The pastor in this story has just experienced what I call the beach ball effect.
What is the Beach Ball Effect?
Someone once told me that feelings are like a beach ball. Each time we have a feeling we don’t deal with, it is like trying to push the beach ball under the water in the swimming pool. Each new feeling we don’t acknowledge pushes the beach ball down further. Eventually it takes our whole strength and energy to keep the beach ball suppressed. Then eventually something little happens, and it pops out. You never know for sure when it’s going to pop out, but you know it will someday! The problem is, who is it going to hit? Unfortunately, it tends to hit the people we love the most, our wives or husbands, our children, our best friends, or that faithful person in our church, who least deserves our wrath. They become the collateral of the beach ball effect.
Contributing factors to the Beach Ball Effect (1st of 3)
Our Faith System
For some of us, our interpretation of the Scriptures tells us that we should not have negative feelings. We begin to feel sad and we remember Philippians 4:4 says, “Rejoice in the Lord always.” So we don’t grieve. We began to feel anxious and we remember that the Bible says, “do not be afraid” 69 times. So we try not to fear. We get angry at a person in our church and we remember that the Bible says, “the anger of man does not achieve the righteousness of God.” (James 1:20 NASB), so we stuff our anger down inside our souls and pretend it isn’t there.
So our biblical understanding of negative human emotions can contribute to pushing the beach ball of feelings down into our hearts.

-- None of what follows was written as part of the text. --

First-principles data

With revPBE, we obtain for InGaAl2Sb4 (Pmm2) a calculated VBM–CBM gap of 0.26 eV. Calculations on WNbO<sub>4</sub> (Cmmm) (-1.5% [010] uniaxial strain) with SCAN yield a calculated VBM–CBM gap of 0.00 eV. With LDA, we obtain for Mg<sub>6</sub>O<sub>5</sub>S (P2/m) (-0.75% [010] uniaxial strain) a calculated VBM–CBM gap of 1.69 eV. With LDA (VWN), we obtain for LaTaP<sub>2</sub>Cl<sub>2</sub> (R-3m) (P = 2 GPa) a calculated VBM–CBM gap of 0.00 eV. With LDA, we obtain for ordered AlAs<sub>0.25</sub>P<sub>0.25</sub>Sb<sub>0.5</sub> (Pmm2) (Pm-type order, 62% pairs of dissimilar atoms) a calculated VBM–CBM gap of 0.56 eV. Calculations on MoNbCN (Pm) (on the lattice of TaNbCN) with LDA yield a calculated VBM–CBM gap of 0.00 eV. Calculations on ordered Ge<sub>0.5</sub>Sn<sub>0.5</sub>O<sub>2</sub> (Cmmm) with r2SCAN0 yield a calculated VBM–CBM gap of 3.64 eV. With HSE06, we obtain for H12CuSnN2O6 (P-1) a calculated VBM–CBM gap of 4.01 eV. Calculations on PbTaCSn (P3m1) with LDA yield a calculated VBM–CBM gap of 0.00 eV. Calculations on a two-dimensional crystal of ordered PtS<sub>0.5</sub>Se<sub>1.5</sub> (in-plane strain: -1%, biaxial) with LDA yield a calculated VBM–CBM gap of 1.44 eV. Calculations on cubic SrTiO3 (Pm-3m) (at 6 GPa) with GW (G0W0@PBE) yield a calculated VBM–CBM gap of 3.40 eV. In the lab, SrTiO3 (cubic perovskite, Pm-3m) at ambient pressure shows a band gap of 3.25 eV. Calculations on ordered HfSn<sub>0.5</sub>Si<sub>0.5</sub>O<sub>4</sub> (I-4m2) with LDA yield a calculated VBM–CBM gap of 3.44 eV. With HSE06@PBE, we obtain for GaB<sub>4</sub>P<sub>5</sub> (Cm) a calculated VBM–CBM gap of 1.17 eV. Calculations on ZnIn<sub>2</sub>Se<sub>4</sub> (Ama2) with r2SCAN0 yield a calculated VBM–CBM gap of 2.67 eV. Measurements on ZnIn2Se4 (I-4) find a band gap of 1.82 eV. Calculations on CuGaW<sub>2</sub>O<sub>8</sub> (C2/c) (in the CuInW<sub>2</sub>O<sub>8</sub> lattice) with B3LYP yield a calculated VBM–CBM gap of 2.06 eV. With r2SCAN+rVV10, we obtain for ZrWN<sub>2</sub> (P-6m2) a calculated VBM–CBM gap of 0.00 eV. Calculations on ZrMoN2 (P-6m2) with WC yield a calculated VBM–CBM gap of 0.00 eV. With HSE06, we obtain for TiOF<sub>2</sub> (P4/mmm) (P = 4.5 GPa) a calculated VBM–CBM gap of 3.87 eV. Measurements on TiOF2 (cubic, Pm-3m) at ambient pressure find a band gap of 2.97 eV (powder, UV-Vis diffuse reflectance). Calculations on PbSc<sub>2</sub>ZrO<sub>6</sub> (P4/mmm) with PBE0 yield a calculated VBM–CBM gap of 2.53 eV. With r2SCAN, we obtain for HfTi<sub>3</sub>NbN<sub>5</sub> (R3m) (under biaxial strain of +0.5% in the (0001) plane) a calculated VBM–CBM gap of 0.00 eV. With vdW-DF-C09, we obtain for ordered GaTe<sub>0.125</sub>Se<sub>0.875</sub> (P3m1) (+1% [11-20] uniaxial strain) a calculated VBM–CBM gap of 0.46 eV. Calculations on WSeTe (P-6m2) (-0.5% biaxial strain in the (0001) plane) with rev-vdW-DF2 yield a calculated VBM–CBM gap of 0.71 eV. Calculations on SrPtAs (P6<sub>3</sub>/mmc) (-3.6% [1-100] uniaxial strain) with WC yield a calculated VBM–CBM gap of 0.00 eV. Measurements on unstrained SrPtAs (P63/mmc) find a band gap of 0 eV (a metal, no gap). Calculations on skutterudite LaOs<sub>4</sub>Sb<sub>12</sub> with AM05 yield a calculated VBM–CBM gap of 0.00 eV. In experiments on it, the band gap is 0 eV (a metal, no gap). Calculations on AlInGa₄As₆ (aluminum indium gallium arsenide) (Cm, No. 8) with PBE0@PBE yield a calculated VBM–CBM gap of 1.91 eV. With HSE06@PBE, we obtain for Sr<sub>2</sub>PtSeO<sub>6</sub> (C2/m) a calculated VBM–CBM gap of 3.65 eV. Calculations on YLuSi<sub>2</sub>O<sub>7</sub> (C2) (in the LuInSi<sub>2</sub>O<sub>7</sub> lattice) with PBE yield a calculated VBM–CBM gap of 4.94 eV. Calculations on ordered Ge<sub>0.5</sub>Si<sub>0.5</sub>O<sub>2</sub> (P2<sub>1</sub>) with PBEsol yield a calculated VBM–CBM gap of 4.13 eV. With PBE+D3(BJ), we obtain for Bi<sub>2</sub>Te<sub>3</sub> (R-3m) a calculated VBM–CBM gap of 0.25 eV. Experimentally, Bi2Te3 (R-3m) has a band gap of 0.15 eV (tellurobismuthite). Calculations on HfSnSe<sub>4</sub> (P-3m1) (+1.6% biaxial strain in (0001), no Poisson relaxation) with optB88-vdW yield a calculated VBM–CBM gap of 0.31 eV. With r2SCAN, we obtain for Sn<sub>5</sub>SiGe<sub>6</sub> (P31m) (under biaxial strain of -1% in the (0001) plane) a calculated VBM–CBM gap of 0.00 eV. Calculations on WMoSe2Te2 (P3m1) (-1.6% uniaxial strain along [1-100]) with GW (G0W0@PBE) (remark: doubtful) yield a calculated VBM–CBM gap of 0.85 eV.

Dealing with the Beach Ball Effect (1st of 3)
Explore What the Bible Says about Emotions
Every human emotion can be found somewhere in the Bible. These emotions are found in the great heroes of the Bible, like David, Moses, Hannah, and our Lord Jesus himself. Certainly it is true that the Bible calls us to rejoice in the Lord. But that does not negate the fact that we sometimes need to grieve. Jesus said, “Blessed are those who mourn for they shall be comforted.” He didn’t say, “Blessed are those who push all their grief and sadness down and pretend to be happy.”
There is a lot of permission given in the Word of God to express our emotions. The Bible says, “Trust in Him at all times, O people; Pour out your heart before Him.” Psalm 62:8. Pouring out our heart includes admitting our negative emotions. Sure, sometimes our emotions come from our sin. In those cases we need to admit that to God and seek his forgiveness. But sometimes emotions are value neutral. There’s no particular sin involved, we just feel something. Other times we experience negative emotions because we’ve been sinned against. In those times we need to seek God’s help and healing. Regardless of the cause of our feelings, they are part of how God created us. He wants to help us process them in learn from what is going on in our hearts.